The RCMP is still investigating the May 13
Creekside fire, although no one has yet been charged in connection with the
“The police have interviewed numerous people, done neighbourhood enquiries and seized surveillance video in the area,” said Staff Sgt. Steve Leclair.
“They are going over the surveillance video and examining the statements. There are still more people to interview, including the tenants.”
The surveillance video was taken from security cameras at the Husky gas station, near the fire location. The RCMP is reviewing the tape to see if anyone suspicious went into the gas station area that night.
The fire that burned through the home at 2081 Squaw Valley Crescent was labeled “suspicious” early on in the investigation. The duplex was slated for demolition, and the majority of drywall and insulation had been removed when the fire began at 4:30 in the morning. The power has also been cut off for over a week, so there were no obvious sources of ignition.
The owner of the duplex has since cleared the lot of burnt debris, and the property stands bare.
Leclair said even though the owner did not show many signs of remorse following the fire, he is not a suspect.
“I do not think it (the fire) had an effect of great magnitude, because the house was slated for demolition.”
“That being said, we don’t think he set the house on fire himself.”
The owner also received permission from both the Whistler fire department and his insurance company before clearing the lot.
According to fire chief Rob Whitton, it is difficult to catch people who set fires.
“You pretty much have to catch them in the act and physically see them with the gas can and the match,” said Whitton.

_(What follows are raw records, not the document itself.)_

Relaxed structures: Hf3N2

Films of Hf3N2 with (11-20) faces were cut to different thicknesses. Each has the bulk's composition, and bare surfaces. The in-plane lattice was held at the bulk's, and all atoms relaxed.

Hf3N2 (R-3m), relaxed in r2SCAN:
{"group": "R-3m", "cell": {"a": 3.209, "c": 23.308}, "sites": [["Hf", "3a", 0, 0, 0], ["Hf", "6c", 0, 0, 0.2204], ["N", "6c", 0, 0, 0.3879]]}

Hf3N2 (R-3m), relaxed in PBEsol:
{"group": "R-3m", "cell": {"a": 3.194, "c": 23.114}, "sites": [["Hf", "3a", 0, 0, 0], ["Hf", "6c", 0, 0, 0.221], ["N", "6c", 0, 0, 0.3889]]}

The (11-20) surface of Hf3N2 (R-3m), 6.4 Å film, relaxed in r2SCAN:
20
Lattice="7.9877 0.007 0 -1.2938 5.4051 0 0 0 17.7912" pbc="T T F"
Hf 2.227 1.245 6.517
Hf -0.647 2.703 6.513
Hf 4.467 4.167 6.517
N 6.499 0.66 6.629
N 0.195 4.752 6.629
Hf 4.971 1.292 8.038
N 0.849 2.06 8.037
N 5.845 3.352 8.037
Hf 1.723 4.12 8.038
Hf 0 0 8.125
Hf -0.647 2.703 9.666
N 6.492 0.65 9.754
Hf 2.37 1.417 9.754
Hf 4.324 3.995 9.754
N 0.202 4.762 9.754
N 0.842 2.05 11.162
N 5.852 3.362 11.162
Hf 0 0 11.278
Hf 5.114 1.464 11.274
Hf 1.58 3.948 11.274

The (11-20) surface of Hf3N2 (R-3m), 6.4 Å film, relaxed in PBEsol:
20
Lattice="7.9221 0.0002 0 -1.2877 5.38 0 0 0 17.7912" pbc="T T F"
Hf 2.223 1.246 6.541
Hf 4.411 4.134 6.541
N 6.429 0.647 6.616
Hf -0.644 2.69 6.577
N 0.206 4.733 6.616
N 0.862 2.052 8.044
N 5.773 3.328 8.044
Hf 0 0 8.12
Hf 4.944 1.28 8.06
Hf 1.69 4.1 8.06
N 6.417 0.638 9.747
Hf 2.334 1.41 9.731
Hf -0.644 2.69 9.671
Hf 4.3 3.97 9.731
N 0.218 4.742 9.747
Hf 0 0 11.214
N 0.85 2.043 11.175
N 5.785 3.337 11.175
Hf 5.055 1.444 11.25
Hf 1.579 3.936 11.25

The (11-20) surface of Hf3N2 (R-3m), 8.0 Å film, relaxed in r2SCAN:
25
Lattice="7.9877 0.007 0 -1.2938 5.4051 0 0 0 19.3883" pbc="T T F"
Hf 2.257 1.246 6.5
Hf 4.437 4.166 6.5
N 6.5 0.651 6.638
Hf -0.647 2.703 6.554
N 0.194 4.761 6.638
N 0.816 2.089 8.036
N 5.878 3.323 8.036
Hf 0 0 8.075
Hf 4.944 1.261 8.057
Hf 1.75 4.151 8.057
N 6.474 0.652 9.694
Hf 2.299 1.448 9.694
Hf -0.647 2.703 9.694
Hf 4.394 3.964 9.694
N 0.22 4.76 9.694
Hf 0 0 11.313
Hf 4.944 1.261 11.331
Hf 1.75 4.151 11.331
N 0.816 2.089 11.353
N 5.878 3.323 11.353
N 6.5 0.651 12.75
Hf -0.647 2.703 12.834
N 0.194 4.761 12.75
Hf 2.257 1.246 12.888
Hf 4.437 4.166 12.888

The (11-20) surface of Hf3N2 (R-3m), 8.0 Å film, relaxed in PBEsol:
25
Lattice="7.9221 0.0002 0 -1.2877 5.38 0 0 0 19.3883" pbc="T T F"
Hf 2.241 1.251 6.533
Hf 4.394 4.129 6.533
N 6.425 0.643 6.629
Hf -0.644 2.69 6.609
N 0.209 4.737 6.629
N 0.826 2.085 8.048
N 5.808 3.295 8.048
Hf 0 0 8.083
Hf 4.914 1.251 8.074
Hf 1.721 4.129 8.074
N 6.395 0.644 9.694
Hf 2.265 1.429 9.694
Hf -0.644 2.69 9.694
Hf 4.369 3.951 9.694
N 0.239 4.736 9.694
Hf 0 0 11.305
Hf 4.914 1.251 11.315
N 0.826 2.085 11.34
N 5.808 3.295 11.34
Hf 1.721 4.129 11.315
N 6.425 0.643 12.759
Hf -0.644 2.69 12.78
N 0.209 4.737 12.759
Hf 2.241 1.251 12.855
Hf 4.394 4.129 12.855

The (11-20) surface of Hf3N2 (R-3m), 9.6 Å film, relaxed in r2SCAN:
30
Lattice="7.9877 0.007 0 -1.2938 5.4051 0 0 0 20.9854" pbc="T T F"
Hf 2.228 1.259 6.5
Hf -0.647 2.703 6.525
Hf 4.466 4.154 6.5
N 6.499 0.645 6.628
N 0.195 4.767 6.628
Hf 4.947 1.262 8.038
N 0.813 2.087 8.05
N 5.881 3.325 8.05
Hf 1.746 4.15 8.038
Hf 0 0 8.096
N 6.503 0.636 9.695
Hf 2.327 1.473 9.709
Hf -0.647 2.703 9.656
Hf 4.367 3.939 9.709
N 0.19 4.776 9.695
Hf 0 0 11.329
Hf 5.014 1.237 11.276
N 0.837 2.074 11.291
N 5.857 3.339 11.291
Hf 1.68 4.175 11.276
N 6.528 0.622 12.936
Hf 2.393 1.448 12.947
Hf -0.647 2.703 12.89
Hf 4.301 3.964 12.947
N 0.166 4.79 12.936
N 0.842 2.065 14.357
N 5.852 3.347 14.357
Hf 0 0 14.461
Hf 5.113 1.451 14.486
Hf 1.581 3.961 14.486

The (11-20) surface of Hf3N2 (R-3m), 9.6 Å film, relaxed in PBEsol:
30
Lattice="7.9221 0.0002 0 -1.2877 5.38 0 0 0 20.9854" pbc="T T F"
Hf 2.212 1.266 6.53
Hf 4.422 4.114 6.53
N 6.425 0.635 6.626
Hf -0.644 2.69 6.578
N 0.209 4.745 6.626
Hf 0 0 8.107
Hf 4.919 1.249 8.062
N 0.825 2.08 8.064
N 5.809 3.3 8.064
Hf 1.715 4.131 8.062
N 6.43 0.623 9.693
Hf 2.293 1.459 9.709
Hf -0.644 2.69 9.66
Hf 4.342 3.921 9.709
N 0.204 4.757 9.693
Hf 0 0 11.326
Hf 4.986 1.231 11.276
N 0.848 2.067 11.293
N 5.787 3.313 11.293
Hf 1.649 4.149 11.276
N 6.453 0.61 12.921
Hf 2.359 1.441 12.923
Hf -0.644 2.69 12.878
Hf 4.275 3.939 12.923
N 0.181 4.77 12.921
Hf 0 0 14.407
N 0.853 2.055 14.36
N 5.781 3.325 14.36
Hf 5.066 1.424 14.455
Hf 1.568 3.956 14.455

The (11-20) surface of Hf3N2 (R-3m), 11.2 Å film, relaxed in r2SCAN:
35
Lattice="7.9877 0.007 0 -1.2938 5.4051 0 0 0 22.5824" pbc="T T F"
Hf 2.237 1.259 6.497
Hf -0.647 2.703 6.53
Hf 4.457 4.154 6.497
N 6.498 0.645 6.623
N 0.196 4.767 6.623
Hf 4.95 1.259 8.037
N 0.811 2.092 8.043
N 5.883 3.32 8.043
Hf 1.744 4.153 8.037
Hf 0 0 8.074
N 6.513 0.634 9.706
Hf 2.325 1.475 9.693
Hf -0.647 2.703 9.67
Hf 4.369 3.937 9.693
N 0.181 4.778 9.706
Hf 0 0 11.291
Hf 4.98 1.218 11.291
N 0.814 2.091 11.291
N 5.88 3.321 11.291
Hf 1.714 4.194 11.291
N 6.513 0.634 12.876
Hf 2.325 1.475 12.89
Hf -0.647 2.703 12.912
Hf 4.369 3.937 12.89
N 0.181 4.778 12.876
Hf 0 0 14.509
Hf 4.95 1.259 14.546
N 0.811 2.092 14.539
N 5.883 3.32 14.539
Hf 1.744 4.153 14.546
N 6.498 0.645 15.959
N 0.196 4.767 15.959
Hf 2.237 1.259 16.085
Hf -0.647 2.703 16.052
Hf 4.457 4.154 16.085

The (11-20) surface of Hf3N2 (R-3m), 11.2 Å film, relaxed in PBEsol:
35
Lattice="7.9221 0.0002 0 -1.2877 5.38 0 0 0 22.5824" pbc="T T F"
Hf 2.219 1.266 6.534
Hf 4.415 4.114 6.534
N 6.425 0.636 6.623
Hf -0.644 2.69 6.583
N 0.21 4.744 6.623
Hf 0 0 8.093
Hf 4.924 1.246 8.065
N 0.825 2.085 8.06
N 5.81 3.296 8.06
Hf 1.711 4.134 8.065
N 6.435 0.622 9.707
Hf 2.289 1.46 9.7
Hf -0.644 2.69 9.678
Hf 4.346 3.92 9.7
N 0.199 4.758 9.707
Hf 0 0 11.291
Hf 4.949 1.211 11.291
N 0.82 2.087 11.291
N 5.814 3.293 11.291
Hf 1.685 4.169 11.291
N 6.435 0.622 12.875
Hf 2.289 1.46 12.882
Hf -0.644 2.69 12.904
Hf 4.346 3.92 12.882
N 0.199 4.758 12.875
Hf 0 0 14.49
Hf 4.924 1.246 14.518
N 0.825 2.085 14.523
N 5.81 3.296 14.523
Hf 1.711 4.134 14.518
N 6.425 0.636 15.959
Hf 2.219 1.266 16.048
Hf -0.644 2.69 15.999
Hf 4.415 4.114 16.048
N 0.21 4.744 15.959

“Or they have to be bragging somewhere, and someone turns them in, and they admit to doing it.”
A fire at the Pinnacle Ridge condominiums July 9 last year was found to have been deliberately set and some sort of fire accelerant was used. No one has been charged in connection with the mid-day blaze that caused at least $2 million damage to four units.
Meanwhile, Whitton said the fire department is still working to amend the current fire protection bylaw, especially in terms of campfires, and plans to bring the legislation forward to council sometime this summer.
Since May 13, the fire department has not received any calls regarding illegal burning in Creekside. However they have responded to calls in both Alpine Meadows and Emerald Estates.
“I think that the residents down there have a new appreciation for the power of fire and what it can and can’t do, and how quickly it can do it,” said Whitton.
“It was an education for the neighbourhood, and I believe their awareness for fire has now been heightened.”
Whitton added that illegal burning is an ongoing issue throughout the municipality.
“We’ve been fortunate enough so far that that type of behaviour has not caused us any major issues at this point in time,” he said.